I also find it immensely frustrating that you can’t download the various guides they publish to something like iBooks and read them offline or on the side with an iPad. There is contextual help in Xcode, but the screen real-estate is so cramped on my laptop that I’m often keeping an iPad on the side with some documentation (or that big nerd ranch book propped open) while I’m digging and learning.

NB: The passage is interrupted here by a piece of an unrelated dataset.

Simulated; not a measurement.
{"formula": "La3RhO6", "space_group": "R-3", "property": "surface energy and band edges", "of": {"face": "(1 4 -5 0)", "termination": "LaO2, with LaRhO2 at 0.30 Å beneath it as cut"}, "method": {"name": "r²SCAN on a slab, with HSE06 for the band edges that are marked so", "program": "dft", "known_error": "In our tests on ten faces, ionisation energies were on average 0.4 eV off in HSE06 and 0.8 in r²SCAN, and up to 1.1 and 1.7 too low (MgO), and seven faces' affinities 0.3 and 0.4 eV off on average, and up to 0.9 and 1.2; the surface energy is untested."}, "notes": ["The band edges are the crystal's own, and leave out the face's states in the gap.", "The cut breaks 12.4 La–O (2.39 to 2.48 Å) and 5.0 Rh–O (2.09 to 2.13 Å) bonds per nm², for the two new faces together.", "The slab is bare and stoichiometric. A learned potential (PET-OMat) chose its cut and starting positions, from which r²SCAN relaxed it, with its middle held. A reconstruction may have been missed.", "The remaining notes are on the crystal's structure and ground state.", "In our tests on compounds of Rh, Ir, Pd, Pt or Au with oxygen or a halogen, the gap in r²SCAN was typically 30 to 50% narrower than HSE06's, which may itself be too wide."], "caution": "Some of these results are doubtful; see the notes after them.", "values": {"surface_energy_J_per_m2": 1.22, "ionisation_energy_eV": 3.57, "electron_affinity_eV": 1.86, "ionisation_energy_hse06_eV": 4.49, "electron_affinity_hse06_eV": 1.23, "gap_at_face_eV": 0.24, "filled_surface_states_above_valence_top_eV": 0.1, "empty_surface_states_below_conduction_bottom_eV": 1.37, "tensile_surface_stress_averaged_over_directions_N_per_m": 0.6, "outer_atoms_move_out_from_slab_middle_A": {"La": -0.13, "O": -0.26}}, "structure": {"cell": {"a": 10.173, "c": 10.376}, "sites": [["La", "18f", 0.0477, 0.2686, 0.1805], ["Rh", "3a", 0, 0, 0], ["Rh", "3b", 0, 0, 0.5], ["O", "18f", 0.0308, 0.194, 0.904], ["O", "18f", 0.0394, 0.1989, 0.3992]], "relaxed_in": "r²SCAN", "starting_structure": "a calculated one from the Alexandria database", "slab": {"atoms": 180, "thickness_A": 17.3, "surface_cell": {"a": 10.38, "b": 15.92, "gamma": 77.5}}}, "ground_state": {"method": "r²SCAN", "program": "dft", "energy_above_hull_meV_per_atom": 61, "magnetic_order": "none"}, "notes_on_the_results": {"notes": ["Relaxing moves O atoms by up to 2.1 Å, so the values are of a face that has rearranged, and may no longer end as it was cut."]}, "run_times": {"this_property": ["The learned potential PET-OMat, first guess at the structure, which DFT may not use (20 atoms): 9 s on 4 vCPUs (AMD EPYC).", "The learned potential PET-OMat, screening and relaxations of candidate slabs, 4 runs (at most 128 atoms): from 2.2 min (1 face) to 6.0 min (15 faces) on 16 vCPUs, summing to 13 min.", "r²SCAN relaxation in a fixed cell, 8 runs (cell with vacuum): from 78 s (100 atoms, 3 k-points, 9 steps) to 15 min (160 atoms, 12 k-points, 6 steps) on 16 vCPUs, summing to 39 min.", "r²SCAN single point, 12 runs: from 10 s (40 atoms, 24 k-points) to 5.7 min (160 atoms, 24 k-points, cell with vacuum) on 16 vCPUs, summing to 30 min.", "r²SCAN single point (20 atoms, 108 k-points): 69 s on 4 vCPUs (Intel Xeon).", "r²SCAN single point (20 atoms, 768 k-points): 5 s on one H100 GPU.", "r²SCAN single point (40 atoms, 320 k-points): 85 s on 16 vCPUs (AMD EPYC).", "r²SCAN single point with band energies, 3 runs (cell with vacuum): from 5.3 min (180 atoms, 6 k-points, bands at 14 k-points) to 9.0 min (120 atoms, 32 k-points, bands at 17 k-points) on 16 vCPUs, summing to 21 min.", "r²SCAN single point with band energies, 2 runs (20 atoms, bands at 1 k-point): 8 s (3×3×3 k-mesh) and 12 s (54 k-points) on 4 vCPUs (AMD EPYC).", "HSE06 single point with band energies (20 atoms, 54 k-points, bands at 2 k-points): 25 s on 16 vCPUs (AMD EPYC).", "HSE06 single point, 3 runs (cell with vacuum): from 6.1 min (80 atoms, 6 k-points) to 13 min (120 atoms, 4 k-points) on 16 vCPUs (AMD EPYC), summing to 25 min.", "Together these used 35 vCPU-hours and 5 s of an H100.", "These runs were for 4 cuts of its faces together."]}}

When Apple enabled their forums, I thought that might help with some of the gaps, but in reality it’s StackOverflow that’s made the difference. The Q&A site often includes sample code in detailed questions and answers from a community helping itself, and it isn’t uncomon for the answers there include references back to the formal documentation. That linkage provides the “explanation” for that otherwise arcane but technically accurate wording in the Apple provided documentation.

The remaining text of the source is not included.